Originally published in The National Indigenous Times, February 2007.
By Amy McQuire
WHETHER or not you accept the term slavery to describe the working conditions of Aboriginal people, most Australians at least know some of the history of the terrible abuses suffered by black workers at the hands of Europeans.
But a far lesser known part of our past is the history of the largest non-Indigenous black minority group in Australia – the South Sea Islanders.
They didn’t just turn up out of the blue one day looking for a holiday or a job or even an opportunity to invade and conquer.
They were brought here.
And although there is much debate as to whether they were brought here forcibly or willingly, the fact remains that when on Australian soil they were subjected to exploitative conditions and racial discrimination.
In 1859, Queensland had emerged as a separate colony from New South Wales and was using its lucrative sugar and cotton industries as a way to strengthen its economy.
But the state’s small population coupled with a reputed inability of Europeans to work effectively in the oppressive tropical heat opened up a commercial opportunity for cheap black labour.
Within 40 years, an estimated 62,000 Islanders from South Pacific islands like the New Hebrides (Vanuatu) and the Solomon Islands were ‘black birded’ (or kidnapped) to work in Queensland sugar plantations.

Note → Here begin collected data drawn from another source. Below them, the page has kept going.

Calculations on rhombohedral Y3AlN4 (R-3m, #166) (same cell size and shape as Y3ScN4) with LDA yield a calculated bandgap energy of 0.36 eV.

Simulation summary

cubic perovskite BaMoO3 (space group Pm-3m)
functional: r²SCAN
density: 7.01 g/cm³
energy relative to competing phases: -24 meV/atom
E$_{coh}$: 5.88 eV per atom
DOS at the Fermi level: 0.31 per eV per atom
observed: density 7.079 g/cm³ (perovskite type, X-ray cell volume)

Sc$_{2}$Fe$_{3}$Ru (space group P6$_{3}$/mmc, hexagonal), double counting: fixed, bands: r2scan, kelvin: 600
functional: r²SCAN+DMFT at 600 K with a fixed double counting
spectral weight on magnetic ions normalised to the total at the poorer edge of the DMFT energy gap, assigned 0 if there is no gap or a broad band sets it: 0.00 %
Simulation summary

Mo(CO)6 on Si-CH3-terminated α-cristobalite SiO2(101) (4.9 Si-CH3 per nm²), coverage 0.61 × 10¹⁴ cm⁻², molecular state
functional: ωB97M-V//r2SCAN+rVV10
remark: not checked against measurements
adsorption energy (negative if bound): -0.43 eV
| formula | symmetry | system | functional | remark | step-step repulsion strength A (energy per length A/w² at step spacing w) [meV Å] |
|---|---|---|---|---|---|
| Mo | Im$\bar{3}$m | [001] step on the (110) surface, unreconstructed, monatomic height | RPBE on rescaled PBEsol geometries | not checked against measurements; not resolved from the numerical error | -248 |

Whether the traders forced the Islanders or convinced them is the subject of much contention but official records often conflict with South Sea Islander oral history, which recites dreadful tales of boys being lured off beaches by European traders and young men being kidnapped from their homes.
Once in Australia, the Islander labourers were required to sign contacts, which legally bound the employers to return them to their Islands after three years.
However the contracts also laid out conditions, which placed the labourers at both economic and social disadvantage.
The Islanders may have signed, but the large majority were illiterate and did not properly understand the conditions laid out.
Early accounts of life on these plantations often detail disturbing instances of physical and mental violence against the Islanders.
As well as beatings and lashings (with some cases citing the use of whips and chains), the labourers were also subjected to inferior health care and the withdrawal of food as punishment.
The effects this had on the Islanders is evident in the death rate among the South Sea population, which was considerably higher than for Europeans.
But it didn’t stop there.
After the South Sea Island labour industry was shut down (a few years after federation in 1901), the Australian government used its new legislative powers to introduce the Pacific Island Labourers Act, a predecessor to the White Australia Policy.
The Act originally aimed to deport all South Sea Islanders back to their Islands, but was later amended to apply to only 7,670 Islanders out of the population of 9,324.
But the ‘lucky’ 1654 who were allowed to keep their Australia residency were to face racial discrimination due to their inferior status in society.
Many Islanders could no longer work in the wool, sugar, pearl shell, dairy and banana industries because of a rigorous English test (introduced as part of the White Australia policy) designed in part to keep them out.
Ironically enough, with limited jobs available and with no governmental support at all, many Islanders began to claim their Aboriginal ancestry (which came about due to inter-marriage) in order to survive.
Recognition of the oppression of South Sea Islanders finally came in 2000 when the Queensland government acknowledged the state’s injustices and recognised them as a distinct cultural group.